President Javier Milei of Argentina, who before taking office ridiculed Pope Francis as an “imbecile” and accused him of violating the Ten Commandments, met with the pontiff on Monday for an hourlong conversation that the Vatican described as “cordial.”

The Vatican said in a statement that the two leaders had spoken at a private meeting about their shared will to further strengthen relations and had addressed the Milei government’s program to counter the economic crisis in Argentina, where the annual inflation rate is at 211 percent.

On social media, Mr. Milei’s office posted a photograph of the pope with the president and the president’s sister, Karina Milei, one of his closest advisers.

The discussions, which came a day after Mr.
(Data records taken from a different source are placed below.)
We ran PBE on Pb4Hf3ZrS12 in #6 (remark: doubtful: it includes the strain energy of another functional's geometry) and found that its energy of mixing ΔE_mix (reference states: PbZrS3 and PbHfS3, both in space group Pnma) is 0.289 meV atom⁻¹.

DFT results

Compound; Symmetry; System; Functional; Remark; Result
TiVI6; P-31m; -0.5% uniaxial strain along [0001]; PBE+D3(BJ); -; magnetic moment per atom 0.32 μB/atom
trigonal ordered Mg0.5Zn0.5Se; No. 156; +2.25% uniaxial deformation along [0001], cell otherwise fixed; HSE06@PBE; -; computed smallest valence-to-conduction band gap at the same k-point 2.540 eV
tetragonal AsCsMn; No. 129; -; DFT-PBEsol; -; volume 34.8 Å3/atom
tetragonal NbO6ScSr2; No. 123; -; DFT-PBEsol; doubtful; hole effective mass m_h* harmonically averaged over directions 1.426 m_0
orthorhombic IrNiSi2Ti2; No. 31; +1.5% isotropic strain within the (100) plane; DFT (r2SCAN); -; "density of electronic states g(E) within roughly 0.4 eV on either side of the Fermi level 0.608 states/eV per atom; strain energy 5.670 meV/atom; mean in-plane stress (negative in compression) 4.434 GPa"
tetragonal In2LiMg2Ni3; No. 115; -; MACE-MPA-0 (machine-learned potential); -; volume 15.4 Å3/atom
1T-PtTe2; -; -; PBE+D3(BJ); without LO-TO splitting; highest-frequency Γ mode without LO–TO splitting 170 cm-1
Na3ScF6; P21/c; -; DFT-PBEsol; -; "shortest Sc–X distance (X in the first shell) 2.007 Å; longest Sc bond length in the first coordination shell 2.023 Å"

Milei attended a Mass for the canonization of Argentina’s first female saint, also addressed international issues, “especially ongoing conflicts and the commitment to peace among nations,” the Vatican said.
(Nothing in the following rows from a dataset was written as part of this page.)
Computed values

DFT-r2SCAN run on SrHfPd2 (P4/mmm) finished: formation energy = -0.62 eV per atom
DFT-r2SCAN run on tetragonal SnAlZn2Rh4 (P4/mmm, no. 123) finished: formation energy = -0.70 eV per atom
DFT-r2SCAN run on monoclinic Ga2IrTi3 (C2/c, no. 15) finished: formation energy = -0.61 eV per atom
DFT-r2SCAN run on alpha-SnMnLi2S4 finished: formation energy = -1.08 eV per atom
DFT-r2SCAN run on orthorhombic Mn3Mo3B4 (Amm2, no. 38) finished: formation energy = -0.44 eV per atom
DFT-r2SCAN run on triclinic Ra3Nb2O18P4 (P-1, no. 2) finished: formation energy = -2.90 eV per atom
DFT-r2SCAN run on orthorhombic ordered Hf0.5Ti0.5Cu (Pmmn, no. 59) finished: formation energy = -0.11 eV per atom
DFT-r2SCAN run on monoclinic Sc2CuB4O10 (P2_1/c, no. 14) finished: formation energy = -2.77 eV per atom
DFT-r2SCAN run on monoclinic UNa2N3 (C2/m, no. 12) finished: formation energy = -0.82 eV per atom
r2SCAN+rVV10 run on MgSe2 (C2/m) finished: formation energy = -0.87 eV per atom
DFT-r2SCAN run on tetragonal silver sulfide (P4/nmm, no. 129) finished: formation energy = -0.11 eV per atom [experiment: Ag2S (P21/c): formation enthalpy -33 kJ/mol (298 K)]
r2SCAN+rVV10 run on orthorhombic CaK2CsBr5 (Immm, no. 71) finished: formation energy = -2.10 eV per atom
DFT-r2SCAN run on rhombohedral InRh4Mg3 (R-3m, no. 166) finished: formation energy = -0.54 eV per atom
DFT-r2SCAN run on orthorhombic ZnLa2Ge3 (Pmm2, no. 25) finished: formation energy = -0.78 eV per atom
DFT-r2SCAN run on Ni2VAl (Fm-3m) finished: formation energy = -0.40 eV per atom
DFT-r2SCAN run on trigonal Mg2LaCaGe2 (P-3m1, no. 164) finished: formation energy = -0.61 eV per atom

The good will was not a given. Both men were born in Buenos Aires, and though the pope is a national hero to many in Argentina, where a majority of people identify as Roman Catholic, Mr. Milei, who says he is an “anarcho-capitalist” and who ran under the banner of a far-right libertarian party, has repeatedly denigrated Francis.

In the years preceding his election in November, Mr. Milei often attacked the pope, who in his writings and speeches has repeatedly spoken out against free market economies for generating income inequalities that affect the most vulnerable.